Marcus Herzig's Cupid Painted Blind struck me, for all its faults and overlooked typos, to be a first-rate example of an author finding for a teenager a language for the expression of the complexities of love. Not only love itself - difficult enough - but also the puzzling range of emotions that love is associated with, and the bewildering tendency for those feelings to change, almost by the moment. The book deals with the obvious instant lust for the stunningly beautiful boy: ' . . . his touch sends electric shock waves through my body that short-circuit my brain. I'm tensing up, causing my shoulders to rise. It's as if my body is trying to nestle itself into his big, strong hand that feels heavy and warm through my T-shirt . . . and I'm longing for some sort of response, maybe a little squeeze, a tender stroke of his thumb, or anything that would reveal something about him that I will forever be too scared, too embarrassed to ask.'
This obvious attraction may be criticized for the rather cliched image of the electric shock, but then the attraction to this boy is in itself rather a cliche. However, this book does more: more interesting and more complex are Matt's feelings for Philip. His initial revulsion for the boy's cleft lip and reconstructed nose is clear, as is his guilt at his own revulsion, and at his failure to stand up for Philip when he sees him being bullied: 'Somebody should stand up for Philip, and I know it should be me even if it's for no other reason than that it would be the right and decent thing to do.

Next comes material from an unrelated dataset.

21.222], [2.62, 14.734, 21.306], [5.843, 3.483, 21.258], [5.496, 10.714, 21.217], [11.658, 6.998, 22.559], [6.773, 6.99, 22.752], [5.471, 9.095, 22.599], [9.182, 6.961, 22.771], [7.858, 9.11, 22.794], [6.558, 11.262, 22.772], [5.139, 13.361, 22.768], [10.252, 9.08, 22.56], [8.956, 11.193, 22.738], [7.54, 13.355, 22.773], [6.179, 15.454, 22.784], [4.725, 17.59, 22.682], [11.345, 11.214, 22.609], [9.978, 13.276, 22.656], [8.566, 15.494, 22.687], [7.173, 17.586, 22.599], [5.778, 19.757, 22.644], [11.056, 15.498, 22.703], [9.583, 17.628, 22.764], [8.221, 19.719, 22.78], [10.628, 19.722, 22.8], [5.521, 6.225, 24.666], [7.959, 6.243, 24.718], [6.581, 8.37, 24.678], [10.401, 6.247, 24.688], [9.039, 8.364, 24.683], [7.67, 10.477, 24.718], [6.278, 12.606, 24.707], [11.458, 8.365, 24.558], [10.116, 10.456, 24.642], [8.715, 12.59, 24.664], [7.316, 14.731, 24.7], [5.894, 16.859, 24.654], [5.239, 10.474, 24.65], [11.132, 12.583, 24.637], [9.725, 14.711, 24.662], [8.309, 16.856, 24.656], [6.938, 18.97, 24.636], [4.87, 14.723, 24.697], [10.747, 16.835, 24.684], [9.368, 18.971, 24.724], [4.526, 18.954, 24.672], [11.742, 7.006, 26.724], [6.89, 7.006, 26.724], [5.504, 9.129, 26.724], [9.316, 7.006, 26.724], [7.93, 9.129, 26.724], [6.544, 11.253, 26.724], [5.158, 13.376, 26.724], [10.356, 9.129, 26.724], [8.97, 11.253, 26.724], [7.584, 13.376, 26.724], [6.198, 15.5, 26.724], [4.811, 17.623, 26.724], [11.395, 11.253, 26.724], [10.009, 13.376, 26.724], [8.623, 15.5, 26.724], [7.237, 17.623, 26.724], [5.851, 19.747, 26.724], [11.049, 15.5, 26.724], [9.663, 17.623, 26.724], [8.276, 19.747, 26.724], [10.702, 19.747, 26.724], [5.736, 6.298, 28.728], [8.161, 6.298, 28.728], [6.775, 8.421, 28.728], [10.587, 6.298, 28.728], [9.201, 8.421, 28.728], [7.815, 10.545, 28.728], [6.428, 12.668, 28.728], [11.626, 8.421, 28.728], [10.24, 10.545, 28.728], [8.854, 12.668, 28.728], [7.468, 14.792, 28.728], [6.082, 16.915, 28.728], [5.389, 10.545, 28.728], [11.28, 12.668, 28.728], [9.894, 14.792, 28.728], [8.508, 16.915, 28.728], [7.122, 19.039, 28.728], [5.042, 14.792, 28.728], [10.933, 16.915, 28.728], [9.547, 19.039, 28.728], [4.696, 19.039, 28.728]]}, "run_times": ["search of a film's placings with PET-MAD (212 atoms): 371 s on 16 vCPUs (AMD EPYC).", "r²SCAN+rVV10 relaxation of a slab, 2 runs (212 atoms): 339 to 4,869 s each on 60 vCPUs (Intel Xeon).", "r²SCAN+rVV10 relaxation of a slab, 4 runs (84 to 128 atoms): 89 to 1,776 s each on 16 vCPUs (AMD EPYC).", "r²SCAN+rVV10 levels of a slab (212 atoms): 348 s on 60 vCPUs (AMD EPYC)."]}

But I can't seem to bring myself to do it, and it's making me feel awful.'
I like the way that this feeling of sympathy changes into something quite different that Matt can't himself understand at first. It is paralleled by the change that takes place in his initial intoxication with Chris, and indeed his fear of the homophobic bully Jack undergoes a similar transformation, all in the entirely strong masculine context of competitive sports. It is important that, at the end of the book, Matt's socially acceptable sporting achievement is less important to him than his emotional range of love, fear, anxiety, guilt, panic, all of which he is able then to articulate. Nothing, apparently, is what it seems to be at first sight, and the guide to this conversion is the range of feelings Matt has to encounter and work through to gain a better understanding of himself and of his world.
This is not a perfect book, but it does - or so it seems to me - contribute valuably to correcting the lack of insight into, and lack of vocabulary to express, feelings that are all too commonly overlooked by boys, under the influence of the deadening support of the society in which we all share.